Large-scale ecological remediation used to be a booming field. Then TERN developed time travel and remediation faltered. Bankers were convinced that access to the past would allow immediate remediation of past insults to the environment. Funds for the slow, laborious process of rebuilding the Earth’s ravaged surface have dried up. Like too many rivers. 

Minh, one of the ecological remediators whose projects have been sidelined, must face the inevitable: survival means joining the enemy.



The ambitious project to rehabilitate the Euphrates and Tigris River Basins spans both a vast area and long spans of time. It requires forays into 2024 BCE to assess the state of ancient Mesopotamian ecosystems. Minh has no love for time travel, but money is money. Her team is small, but she hopes to convince investors that the right size is an asset. 

Winning the bid is only the first step. Next comes the mission into the past. Or rather into past. Each trip creates a new side branch of history, budding off known history. When the travellers leave, the branch is lost forever, presumably vanishing in a puff of logic. At least that’s the guess; that past is certainly no longer accessible. The travellers are free to act as they see fit, comforted by the knowledge that nothing they do can alter the past. 

If the expedition has to kill to survive, those deaths do not count. On the next visit, the corpse is again a living person. This is not the case for the members of Minh’s team. If some Mesopotamian warrior were to put a spear into Minh or any of her team, they would be dead and they would stay that way. This asymmetry counsels the researchers to firmly and quickly deter any local attacks. Even possible attacks. The researchers are hair-trigger murder hobos.
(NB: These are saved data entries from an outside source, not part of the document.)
{"formula": "Fe-Ni-Pd compound Fe3Ni2Pd2", "sg": "Cmmm", "xc": "r2SCAN meta-GGA", "average QTAIM atomic volume of Fe [Å3]": 11.1, "average QTAIM atomic volume of Ni [Å3]": 11.7, "average QTAIM atomic volume of Pd [Å3]": 16.4}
DFT results

1T-titanium diselenide by LDA → elastic constant C13 23.79 GPa, elastic constant C33 70.36 GPa, elastic constant C44 22.99 GPa [measured: C33 = 39 GPa, C44 = 14.3 GPa (trigonal, single crystal, inelastic neutron scattering)]
hexagonal LiRbO (space group P6₃/mmc) by optB88-vdW → elastic constant C13 18.45 GPa, elastic constant C33 93.99 GPa, elastic constant C44 25.36 GPa, Poisson's ratio (Hill average) 0.224, longitudinal speed of sound in a polycrystal 4.756 km/s, transverse speed of sound in a polycrystal 2.838 km/s
MgZn2Se3 (space group P3m1) by PBE → elastic constant C13 33.99 GPa, elastic constant C33 93.07 GPa, elastic constant C44 17.83 GPa
tetragonal Ga₄P₃As (space group I4̄2m) by r2SCAN → elastic constant C13 58.58 GPa, elastic constant C33 135.6 GPa, elastic constant C44 70.19 GPa, Poisson's ratio (Hill average) 0.231, Vickers hardness (empirical estimate) 8.359 GPa, longitudinal speed of sound in a polycrystal 5.959 km/s
trigonal AlGaInP₃ (space group P3m1) by r2SCAN → elastic constant C13 41.47 GPa, elastic constant C33 166.5 GPa, elastic constant C44 40.24 GPa
InAlO3 (space group R-3c) by PW91 → elastic constant C13 82.82 GPa, elastic constant C33 293.1 GPa, elastic constant C44 91.98 GPa, Poisson's ratio (Hill average) 0.278, longitudinal speed of sound in a polycrystal 7.118 km/s, transverse speed of sound in a polycrystal 3.946 km/s
tetragonal ZrHfSi₂ (space group P4/mmm) by PBE → elastic constant C13 37.67 GPa, elastic constant C33 276.9 GPa, elastic constant C44 21.18 GPa, Poisson's ratio (Hill average) 0.327, longitudinal speed of sound in a polycrystal 5.067 km/s, transverse speed of sound in a polycrystal 2.572 km/s
rhombohedral lithium bismuthate (space group R3̄) by PBEsol → elastic constant C13 19.14 GPa, elastic constant C33 83.56 GPa, elastic constant C44 7.10 GPa, Poisson's ratio (Hill average) 0.361
Al2PAs (space group R3m) by PBE+D4 → elastic constant C13 40.66 GPa, elastic constant C33 158.8 GPa, elastic constant C44 39.54 GPa
tetragonal Pt₂Ti₂GeSi (space group P4̄m2) by LDA → elastic constant C13 151.6 GPa, elastic constant C33 245.5 GPa, elastic constant C44 93.71 GPa, Poisson's ratio (Hill average) 0.328, longitudinal speed of sound in a polycrystal 5.324 km/s, transverse speed of sound in a polycrystal 2.694 km/s
ZnSiN2 (space group P3m1) by PBEsol → elastic constant C13 90.85 GPa, elastic constant C33 401.6 GPa, elastic constant C44 73.02 GPa
rhombohedral ZnBe₃S₃Se (space group R3m) by r2SCAN → elastic constant C13 41.44 GPa, elastic constant C33 193.4 GPa, elastic constant C44 46.42 GPa, Poisson's ratio (Hill average) 0.244, longitudinal speed of sound in a polycrystal 6.790 km/s, transverse speed of sound in a polycrystal 3.950 km/s
hexagonal ZnCd (space group P6̄m2) by PBE → elastic constant C13 43.55 GPa, elastic constant C33 41.68 GPa, elastic constant C44 8.85 GPa, Poisson's ratio (Hill average) 0.400, longitudinal speed of sound in a polycrystal 2.838 km/s, transverse speed of sound in a polycrystal 1.159 km/s
trigonal Ge₅Sn₇ (space group P3m1) by PBE → elastic constant C13 18.63 GPa, elastic constant C33 99.27 GPa, elastic constant C44 21.34 GPa
rhombohedral B₂NP (space group R3m) by PBE → elastic constant C13 71.32 GPa, elastic constant C33 599.8 GPa, elastic constant C44 180.1 GPa
alpha-molybdenum diboride by PBEsol → elastic constant C13 244.0 GPa, elastic constant C33 414.3 GPa, elastic constant C44 164.5 GPa, Poisson's ratio (Hill average) 0.273, longitudinal speed of sound in a polycrystal 8.524 km/s, transverse speed of sound in a polycrystal 4.766 km/s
DFT results

* [In(NH₃)(OH)(H₂O)₄]2+ cation in aqueous media, singlet state, octahedral geometry: B3LYP-D4/C-PCM with no outer waters O-H bond distance (most positive H) 0.973 Å, vibrational ZPE 390.8 kJ/mol, CN(In) 6
* [Co(C₄H₂O₄)(H₂O)₅] in water, octahedral, quartet, ligand bound by 1 carboxyl O; ligand, in any protonation state: maleate: B3LYP-D4/C-PCM with no outer waters O-H bond distance (most positive H) 0.971 Å, vibrational ZPE 482.4 kJ/mol, CN(Co) 6
* aqueous [Zr(C2H2O3)(OH)2(H2O)3], distorted pentagonal bipyramidal, singlet, ligand bound by 1 alcohol O and 1 carboxyl O; ligand, in any protonation state: glycolate: B3LYP-D4/C-PCM with no outer waters O-H bond distance (most positive H) 0.971 Å, vibrational ZPE 374.2 kJ/mol, CN(Zr) 7
* aqueous-phase [Al(C₆H₄O₂)₂(H₂O)₂]−, octahedral, singlet, ligand bound by 4 phenolic O; ligand, in any protonation state: catecholate: B3LYP-D4/C-PCM with no outer waters O-H bond distance (most positive H) 0.971 Å, vibrational ZPE 590.8 kJ/mol, CN(Al) 6
* MoO₃F(OH)²⁻ ion in water solution, distorted trigonal bipyramidal, singlet: B3LYP-D4/C-PCM with no outer waters O-H bond distance (most positive H) 0.971 Å, vibrational ZPE 61.6 kJ/mol, CN(Mo) 5
* aqueous [Co(NO2)(H2O)4]⁺, distorted octahedral, quartet, ligand bound by 2 O; ligand, in any protonation state: nitrite: B3LYP-D4/C-PCM with no outer waters O-H bond distance (most positive H) 0.971 Å, vibrational ZPE 285.7 kJ/mol, CN(Co) 6
* [Pd(NH₃)₃(H₂O)]2+ cation in aqueous media, singlet, square-planar structure: B3LYP-D4/C-PCM with no outer waters O-H bond distance (most positive H) 0.974 Å, vibrational ZPE 375.6 kJ/mol, CN(Pd) 4
* [Ni(C₂H₂N₃)(H₂O)₅]⁺ dissolved in water, octahedral, triplet, ligand bound by 1 ring N; ligand, in any protonation state: 1,2,4-triazole: B3LYP-D4/C-PCM with no outer waters O-H bond distance (most positive H) 0.971 Å, vibrational ZPE 453.4 kJ/mol, CN(Ni) 6
* aqueous-phase [HfF₂(OH)₃(H₂O)]−, singlet state, octahedral geometry: B3LYP-D4/C-PCM with no outer waters O-H bond distance (most positive H) 0.971 Å, vibrational ZPE 164.2 kJ/mol, CN(Hf) 6
* aqueous-phase [Si(C₂O₄)₂(OH)(H₂O)]−, octahedral, singlet, ligand bound by 4 carboxyl O; ligand, in any protonation state: oxalate: B3LYP-D4/C-PCM with no outer waters O-H bond distance (most positive H) 0.974 Å, vibrational ZPE 255.0 kJ/mol, CN(Si) 6
* aqueous [Zr(H3SiO4)(OH)(H2O)6]²⁺, dodecahedral, singlet, ligand bound by 1 O, protonated at O ×3; ligand, in any protonation state: silicate: B3LYP-D4/C-PCM with no outer waters O-H bond distance (most positive H) 0.971 Å, vibrational ZPE 554.6 kJ/mol, CN(Zr) 8
* aqueous [MoOF5(OH)]²⁻, pentagonal bipyramidal, singlet: B3LYP-D4/C-PCM with no outer waters O-H bond distance (most positive H) 0.971 Å, vibrational ZPE 70.9 kJ/mol, CN(Mo) 7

DFT results

Nb2WMo6 (C2/m), (001) surface, 9.8 Å film | WC | WF: 3.36 eV
LaCoPdP$_{2}$ (lanthanum cobalt palladium phosphide) (P4/nmm), (110) facet, 4.1 Å film | DFT-PBEsol | WF: 3.46 eV
TaMoNiAl intermetallic (F-43m), (110) facet, 6.5 Å film | DFT-r2SCAN | WF: 4.52 eV
Pt6IrFe (I4/mmm), (100) surface, 5.8 Å slab | DFT-PBEsol | WF: 5.59 eV
La$_{2}$CuAl$_{6}$Si$_{4}$ (lanthanum copper aluminum silicide) (R-3m), (10-11) facet, 10.8 Å film | DFT-PBEsol | WF: 3.57 eV
MgLaPd$_{2}$Zn intermetallic (I-4m2), (100) facet, 4.0 Å film | DFT-PBEsol | WF: 3.64 eV
η-Ti$_{3}$N$_{2}$(11-20) surface (R-3m), 6.0 Å film | DFT-PBEsol | WF: 3.16 eV
TiMo$_{4}$ intermetallic (R-3m), (0001) facet, 9.1 Å film | DFT-r2SCAN | WF: 3.92 eV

DFT results

[GGA-PBEsol] cubic Ca2ScTaO6 (Fm-3m, No. 225): heat of formation = -3.17 eV per atom
[HSE] orthorhombic V2Al (Cmcm, No. 63) (remark: doubtful: it includes the strain energy of another functional's geometry): heat of formation = -0.24 eV per atom
[RPA@r2SCAN] trigonal Ag2Si3 (P-3m1, No. 164): heat of formation = 0.51 eV per atom
[AM05] rhombohedral Ca3SeO6 (R-3, No. 148) (remark: doubtful: it includes the strain energy of another functional's geometry): heat of formation = -2.16 eV per atom
[BEEF-vdW] rhombohedral InGaTe3 (R3m, No. 160): heat of formation = -0.19 eV per atom
[PET-OMat-S (machine-learned potential)] trigonal MoPt2Se3Te3 (P3m1, No. 156) (remark: doubtful: it includes the strain energy of another functional's geometry): heat of formation = -0.26 eV per atom
[GGA-PBEsol] NaBa2O6Br (Fm-3m): heat of formation = -1.57 eV per atom
[HSE] cubic Sn2C (Fm-3m, No. 225): heat of formation = 1.58 eV per atom
[PET-OMat-S (machine-learned potential)] orthorhombic LuAuSnS3 (Cmcm, No. 63): heat of formation = -1.02 eV per atom
[RPA@r2SCAN] rhombohedral ZnTiH6 (R-3m, No. 166): heat of formation = 0.41 eV per atom
[DFT-LDA] orthorhombic MgPbS2 (Pmc21, No. 26) (remark: doubtful: it includes the strain energy of another functional's geometry): heat of formation = -0.93 eV per atom
[r²SCAN] rhombohedral Mg3Pb4S3Se4 (R3m, No. 160): heat of formation = -0.99 eV per atom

DFT results

Task: estimate the WC result for Cd₆S₅Se in P3m1, No. 156 (remark: doubtful: it includes the strain energy of another functional's geometry).
Answer: E_f -0.6 eV per atom

Task: estimate the SevenNet-l3i5 (machine-learned potential) result for yttrium scandium indium nitride (YSc₂In₂N₅) in P1̄, No. 2.
Answer: E_f -1.0 eV per atom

We ran PW91 on Ba3ZrTi2O9 [P-3m1] and found that its calculated electronic band gap is 2.01 eV.
When CsH2SbO4 [P2_1] (-2.25% equibiaxial strain in (001)) is calculated with mBJ, the calculated electronic band gap is 4.91 eV.
When Zn6S5Se [P3m1] (-0.75% equibiaxial strain in (0001)) is calculated with DFT-PBEsol, the calculated electronic band gap is 1.54 eV.
When TaReSe4 [P2/m] is calculated with LDA (VWN), the calculated electronic band gap is 0.00 eV.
| crystal | symmetry | case | method | result |
|---|---|---|---|---|
| WReS4 | Pmmn | - | HSE06 | density of states within about 0.4 eV of the Fermi level 0.312 states/eV per atom |
| ferroelectric LiNbO3 | R3c | In substituting for Nb, 1 in 8 | HSE06 | lattice constant a 5.139 Å; lattice constant c 14.07 Å; mean distance from the doped site to its 6 nearest neighbours 2.121 Å; change in volume per atom 1.871 % |
| BaLaS2F(100) | P4/nmm | 6.3 Å film | HSEsol | calculated band gap 1.18 eV |
| β-PbO2(100) | - | 7.5 Å film | r2SCAN | surface energy 0.95 J/m2 |
| La2Pd2Sn | P4/mbm | - | PBEsol | volume 23.8 Å³/atom |
| PtGaSi | F-43m | neutral silicon-on-gallium antisite defect (Si_Ga), 48-atom cell, from the pure elements | r2SCAN | formation energy -0.02 eV |
| In4Sn4Bi3Sb | P3m1 | - | HSE06 | calculated band gap 0.00 eV |
| MgAuSb | I-4m2 | neutral vacancy on the magnesium sublattice (V_Mg), under -2% of biaxial strain in the (001) plane, 24-atom cell | OFR2 | density of states within about 0.4 eV of the Fermi level 0.171 states/eV per atom |
| SrCa3Rh(001) | P-1 | 21.1 Å film | SCAN+rVV10 | calculated band gap 0.00 eV |
| LiCaCoH6(110) | F-43m | 7.1 Å film | TASK | calculated smallest direct gap 2.632 eV |
| MgTa2Pd9 | P4/mmm | neutral tantalum-on-palladium antisite defect (Ta_Pd) (site 3 of 4), 24-atom cell | HSE12s | density of states within about 0.4 eV of the Fermi level 0.288 states/eV per atom |
| SnGe4(101) | I41/a | 9.9 Å film, hydrogen-capped | PBEsol+D3(BJ) | electron affinity 3.65 eV |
DFT results

| Compound | Space group | System | Functional | Remark | Result | lab value |
|---|---|---|---|---|---|---|
| triclinic PtBr2I2 | P-1 | - | rVV10 | - | theoretical widest gap near the Fermi level 0.612 eV; theoretical gap between filled and empty levels 0.612 eV | - |
| Zr3Se4Te2 | - | neutral missing Se atom (v(Se)) (site 1 of 2) in a sheet, cell size N_atoms = 27 | HISS | - | theoretical widest gap near the Fermi level 0.857 eV | - |
| Sr2HgPBi | P-1 | Sn substituting for Bi, 1 in 6 | rev-vdW-DF2 | doubtful: the k-points may have missed a band edge, or a crossing of bands | theoretical widest gap near the Fermi level 0.261 eV | - |
| scheelite lithium yttrium tetrafluoride | - | Sc replacing Y (Sc(Y)), 1 out of 4 | PBEsol | - | theoretical widest gap near the Fermi level 6.464 eV; theoretical gap between filled and empty levels 6.464 eV | undoped LiYF4 (scheelite, I41/a): band gap = 10.3 eV (single crystal) |
| monoclinic strontium tantalum vanadium oxide (SrTa2V2O11) | Cm | Nb replacing Ta (Nb(Ta)) (site 2 of 2), 1 out of 4 | HISS | - | theoretical widest gap near the Fermi level 4.888 eV; theoretical gap between filled and empty levels 4.888 eV | - |
| triclinic Sb6SSe3Te5 | P1 | - | HSE06+D3(BJ) | - | theoretical widest gap near the Fermi level 0.435 eV; theoretical gap between filled and empty levels 0.435 eV | - |
| Na2In2SiS6 | Cc | neutral Na vacancy (5-fold site), 44-atom cell | HISS | - | theoretical widest gap near the Fermi level 2.149 eV; theoretical gap between filled and empty levels 1.716 eV; net spin moment of the cell 1 μB; largest spin moment on one atom 0.412 μB | undoped Na2In2SiS6 (monoclinic, Cc): band gap = 3.27 eV |
| tetragonal magnesium cadmium zinc selenide (MgCd6ZnSe8) | I-4m2 | neutral interstitial H (H(i)), cell size N_atoms = 32 | HSE06 | - | theoretical widest gap near the Fermi level 1.508 eV; theoretical gap between filled and empty levels 0.000 eV | - |
| BaSbGaS4 | P21/m | Zn substituting for Ga, 1 in 4 | HSE06 | - | theoretical widest gap near the Fermi level 2.529 eV; theoretical gap between filled and empty levels 0.000 eV | - |
| monoclinic sodium hexafluoronickelate(III) | P2_1/c | - | HSE06 | - | theoretical widest gap near the Fermi level 3.265 eV; theoretical gap between filled and empty levels 3.265 eV; largest spin moment on one atom 0.864 μB | - |
| triclinic LiC2HO2 | P-1 | N replacing O (N(O)) (site 2 of 2), 1 out of 16 | GW (G₀W₀@r2SCAN) | - | theoretical widest gap near the Fermi level 4.996 eV; theoretical gap between filled and empty levels 4.996 eV | - |
| trigonal Ca2TeCl2 | P-3m1 | Br replacing Te (Br(Te)), 1 out of 6 | HSE06 | - | theoretical widest gap near the Fermi level 3.397 eV; theoretical gap between filled and empty levels 0.000 eV | - |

First-principles data

Tm5RbTeS7 (Cm, no. 8), P-for-S substitution (PS) by r2SCAN+rVV10, against HSE06's band edges (remark: 4f levels left out) → dopant acceptor level above the VBM 0.08 eV, deepest defect energy level (above the VBM or below the CBM, whichever is closer) 0.08 eV
LaAs3O9 (C2221), (110) surface by r2SCAN → valence band maximum below the vacuum level 6.94 eV
M-TaNdO4 by r2SCAN → enthalpy of formation -3.50 eV/atom
CoTi3TaO10 (C2/m) by r2SCAN → density ρ 5.31 g/cm^3, formation energy ΔE_cp relative to the most competing phases 44 meV/atom, cohesive energy 6.57 eV/atom
Cu15O8 (R-3m), (10-11) surface, slab: large by RPBE (remark: relaxed again to a volume 10% larger than its try's) → E_ads of H2O (RPBE) -0.10 eV, E_ads of NH3 (RPBE) -0.62 eV, E_ads(H2O) − E_ads(NH3) (RPBE) 0.52 eV
AgCr2F7 (Imma), (101) surface by r2SCAN → CO adsorption energy with the functional used in this calculation -1.22 eV, bond length of adsorbed CO 1.134 Å
H2SiCO (Cmc21, no. 36) by an optimally tuned hybrid (PBE-based) → calculated E_g,dir − E_g,fund (OT hybrid functional) 0.00 eV, SR exact-exchange weight from optimal tuning 42.4 %, quadratic spread of the Wannier function used to tune the functional 1.43 Å²
KTi3Sb4Te (P6/mmm) by r2SCAN+rVV10 → magnetic moment 0.00 Bohr magnetons per atom
AgS2 (P21/c) by r2SCAN+rVV10 → magnetic moment 0.00 Bohr magnetons per atom
Ta5ZrC5(010) (C2/m, no. 12) by r2SCAN → E_surf 1.86 J m-2
Zn3BN3(20-21) (P63/mmc, no. 194) by r2SCAN (remark: may be polar) → E_surf 1.19 J m-2
MoCdSr2O6 (P21/c, no. 14) by r2SCAN → density ρ 5.86 g/cm^3, formation energy ΔE_cp relative to the most competing phases 4 meV/atom, cohesive energy 5.23 eV/atom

First-principles data

r2SCAN gives Rh6PdPt (C2/m) a DOS(EF) of 1.38 per eV per atom.
r2SCAN gives Li2Ca2Ta3O10 (I4/mmm) a modulus of the calcium nuclear quadrupole coupling e²Qq/h of 0.469 MHz and a highest Ca NQR frequency of 0.100 MHz.
r²SCAN+rVV10 predicts that C12H10CoKN10 (C2/c) has a modulus of the cobalt nuclear quadrupole coupling e²Qq/h of 3.99 MHz and a highest Co NQR frequency of 0.798 MHz.
r²SCAN+rVV10 predicts that MgGeBr4 (R-3m) has a conduction-band effective mass of 0.43 m_e.
r²SCAN+U gives Mg2Cr2O7 (P-1) a density-of-states mass of conduction electrons of 2.5 m_e, an electron effective density of states (Nc) at 300 K of 9.8e+19 per cm³, a splitting between the lowest CB and the next like-spin CB of 0.11 eV, an energy distance to the bottom of the conduction band of opposite spin of 0.16 eV, a hole effective mass mh* of 11 m_e and a mh* (DOS) of 7.8 m_e.
r²SCAN+U+rVV10 shifted to the HSE06 gap predicts that TlAgMnCl6 (P312) has an ordinary refractive index at 589 nm of 2.64 and a refractive index nc at 589 nm of 3.03.
r²SCAN+rVV10 shifted to the HSE06 gap gives C14H11ClN2OS (P-1) a direct absorption onset at α = 1 μm⁻¹ of 3.61 eV, a calculated absorption onset relative to the band gap of 0.23 eV, a direct absorption onset at α = 10 μm⁻¹ of 4.05 eV, an α_direct at λ = 589 nm of 0.00 per μm and a maximum theoretical PV efficiency for a 0.5-micrometer-thick absorber (direct absorption only) of 0.9 %.
r²SCAN+rVV10 predicts that Pb9(ClO4)2F16 (R-3) has a hull distance of 43 meV/atom, a cohesive energy per atom of 3.82 eV atom⁻¹, a theoretical density of 6.90 g/cc and a formation enthalpy with spin-orbit coupling of -1.796 eV atom⁻¹.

DFT results

LiZnN (P4/nmm)
functional: LDA
remark: doubtful: it includes the strain energy of another functional's geometry
ΔE relative to the F-43m configuration: 110.5 meV per atom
DFT results

crystal  symmetry  case  functional  remark  result  experiment
GeHfO4  P-3m1, no. 164  P3m1 order with 38% unlike pairs  r²SCAN+rVV10  -  hole mass (harmonic mean over directions) 1.554 m_e; energy relative to the P-6m2 order 66.41 meV/atom  -
EuMg  Pm-3m, no. 221  -3% uniaxial strain along [001]  GGA-PBE  doubtful  density of states within about 0.2 eV of the Fermi level 1.637 states/eV per atom; spin polarisation near the Fermi level 56.36 %  -
GeSc4Te7  P-3m1, no. 164  -  rev-vdW-DF2  doubtful  lattice constant c 23.74 Å  -
Cs2GeCl3I3  R3m  -  GGA-PBEsol  -  lattice constant a 7.872 Å; lattice constant c 18.69 Å; density 4.100 g/cm³; mean distance to the nearest neighbour 2.785 Å  -
GeSi2O6  C222, no. 21  -  GGA-PBE  -  mean electron effective mass 0.54 m_e  -
NiCu2  I4/mmm  on the lattice of PtCu2  GGA-PBEsol  -  mean distance to the nearest neighbour 2.534 Å; mean distance from the Ni site to its 12 nearest neighbours 2.615 Å  -
hexagonal zinc monoselenide  -  -  GW (G0W0@PBE)  -  calculated smallest direct gap 2.383 eV  band gap 2.83 eV (wurtzite, 300 K, direct)
AlIn2As3  P3m1, no. 156  on the lattice of In2AlP3  HSE06@PBE  -  calculated smallest direct gap 1.579 eV  -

DFT results

Compound, Symmetry, System, Functional, Remark, Result
TiGeO4, P21/c, -1.5% [100] uniaxial strain, PBEsol, -, energy difference ΔE with respect to the unstrained lattice 1.722 meV/atom; uniaxial stress (tension positive) -3.281 GPa
CuInSn2P4, I-4, +2.4% [001] uniaxial strain, PBE, -, energy difference ΔE with respect to the unstrained lattice 2.749 meV/atom; uniaxial stress (tension positive) 1.559 GPa
ordered MoSe0.25Te1.75, P3m1, "(0001) plane strained biaxially by +1.5%, remaining dimensions unchanged", rev-vdW-DF2, doubtful, energy difference ΔE with respect to the unstrained lattice 5.222 meV/atom
RhCo, R-3m, -1% [11-20] uniaxial strain, CHGNet 0.3.0 (machine-learned potential), -, energy difference ΔE with respect to the unstrained lattice 0.627 meV/atom; uniaxial stress (tension positive) -1.562 GPa
Sr3HfTi2O9, P4/mmm, biaxially strained by -0.8% in the (110) plane, r²SCAN, -, energy difference ΔE with respect to the unstrained lattice 2.074 meV/atom; avg. in-plane stress (+ = tension) -3.098 GPa
Fe2OSe, Cmmm, biaxially strained by +2% in the (001) plane, PBEsol, doubtful, energy difference ΔE with respect to the unstrained lattice 5.564 meV/atom
ordered In0.5Ga0.5P, P3m1, -1% [0001] uniaxial strain, GFN1-xTB (tight binding), -, energy difference ΔE with respect to the unstrained lattice 0.969 meV/atom; uniaxial stress (tension positive) -1.271 GPa
NbMo3, Cmmm, -1% [010] uniaxial strain, PET-OMat-S (machine-learned potential), -, energy difference ΔE with respect to the unstrained lattice 1.156 meV/atom; uniaxial stress (tension positive) -2.274 GPa
In9Al2GaTe3Se9, P31m, biaxially strained by -1% in the (0001) plane, MACE-MPA-0+D3(BJ) (machine-learned potential), -, energy difference ΔE with respect to the unstrained lattice 1.577 meV/atom; avg. in-plane stress (+ = tension) -0.849 GPa
TiWRu2, P4/mmm, biaxially strained by -1.5% in the (001) plane, PET-OMAD-S (machine-learned potential), -, energy difference ΔE with respect to the unstrained lattice 6.608 meV/atom; avg. in-plane stress (+ = tension) -5.003 GPa
Al2Cu, P-3m1, biaxially strained by -2% in the (0001) plane, EAM (force field), -, energy difference ΔE with respect to the unstrained lattice 10.38 meV/atom; avg. in-plane stress (+ = tension) -6.412 GPa
MnP-type palladium monogermanide, -, -2.25% [001] uniaxial strain, PBE, -, energy difference ΔE with respect to the unstrained lattice 2.534 meV/atom; uniaxial stress (tension positive) -1.962 GPa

Simulation summary

* ordered VS0.5Se1.5 in #156: LDA (remark: doubtful: it includes the strain energy of another functional's geometry) energy of formation -0.81 eV per atom
* Sr2ZrNbO6 in #123, P4/mmm symmetry prior to optimization: SCAN (remark: doubtful: it includes the strain energy of another functional's geometry) energy of formation -3.38 eV per atom
* AgCrSSe in #160: PET-OMat-S (machine-learned potential) energy of formation -0.35 eV per atom
* InGaSe2Te in P3m1: LDA energy of formation -0.36 eV per atom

formula & space group & case & functional & result \\
\hline
SnHg3Se4 & I-42m, no. 121 & - & MS-PBEl & calculated smallest direct gap 1.129 eV \\
Hf4TeS & P-6m2, no. 187 & P-6m2 atomic arrangement with 0% mixed pairs & DFT-PBEsol & volume 20.7 Å³ per atom \\
TaVCo2 & P2_1/m, no. 11 & external pressure of 12 GPa & DFT-r2SCAN & density of states within about 0.2 eV of the Fermi level 0.787 states/eV per atom \\
IrAlCl6 & C2/m, no. 12 & fixed CoAlCl6 cell & DFT-HSE06 & calculated smallest direct gap 3.647 eV \\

| Formula | Symmetry | System | Functional | Result |
|---|---|---|---|---|
| Ag2NiSn | Pmn21 | -2.4% biaxial strain in the (010) plane | GGA-PBEsol | cell volume per atom 15.9 A^3/atom |
| monoclinic CoIrSi2 | P21 | - | GGA-PBEsol | E_f -0.67 eV atom⁻¹ |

Not to worry, say the bosses; it’s not as if the past-timers will stay dead forever1.

And yet, there’s a terrible, irresistible urge to treat exochronic human resources like they were, well, people. No good can possibly come of that.

~oOo~

My take on time travel: if people cannot use their time machines with at least as much ingenuity as Bill and Ted demonstrated in Bill and Ted’s Excellent Adventure, they have no business having a time machine in the first place. I am happy to report at least one person in this story passes this test. 

In this setting, as in so many real world settings, what could be done is far greater than what is actually done. What actually gets done is limited by funding, and thus, politics, In some eras, that means intriguing clerics. In others, catching the attention of a monarch. In this near future, it means convincing bankers, who (in this fictional world) seem to be even more focused on short-term gains than they are in real life (and that is saying something). 

On the plus side, aside from some mass extinctions, some plagues, a certain level of catastrophic climate change, and what seems to be the almost complete elimination of humans from the surface of the Earth, the system has worked out pretty well for all concerned. It’s nice to read an upbeat story for once.

Something this book conveys nicely: no matter how shiny the storied future or how whiz-bang its technology, to the people actually living there it is just the mundane present. The bright and shiny post-scarcity future is like the end of the rainbow, always receding from our grasp. Minh and her pals have astounding technology at their command but much of their lives are spend struggling with conflicts a modern person would find very familiar: where is the funding coming from? What are we willing to sacrifice to gain security? How can we avoid feeling empathy for people in cases where there is no business case for empathy? 

Robson presents a cast atypical of SF; an old woman, an eager graduate student, and an older colleague, a cast better suited to an academic setting than a bold foray into the past. The closest to a stock SF character the story provides is Fabian, who is just the sort of guy any story needs whenever a young girl must be pushed out an airlock. Curiously, the author seems to take a rather unsympathetic view of Fabian. It’s almost as though the author thinks readers can more readily identify with humane, ambitious researchers quixotically focused on building a better world than on a proper heroic sociopath. I wonder if Robson’s other fiction has a similar bias? No doubt I will find out.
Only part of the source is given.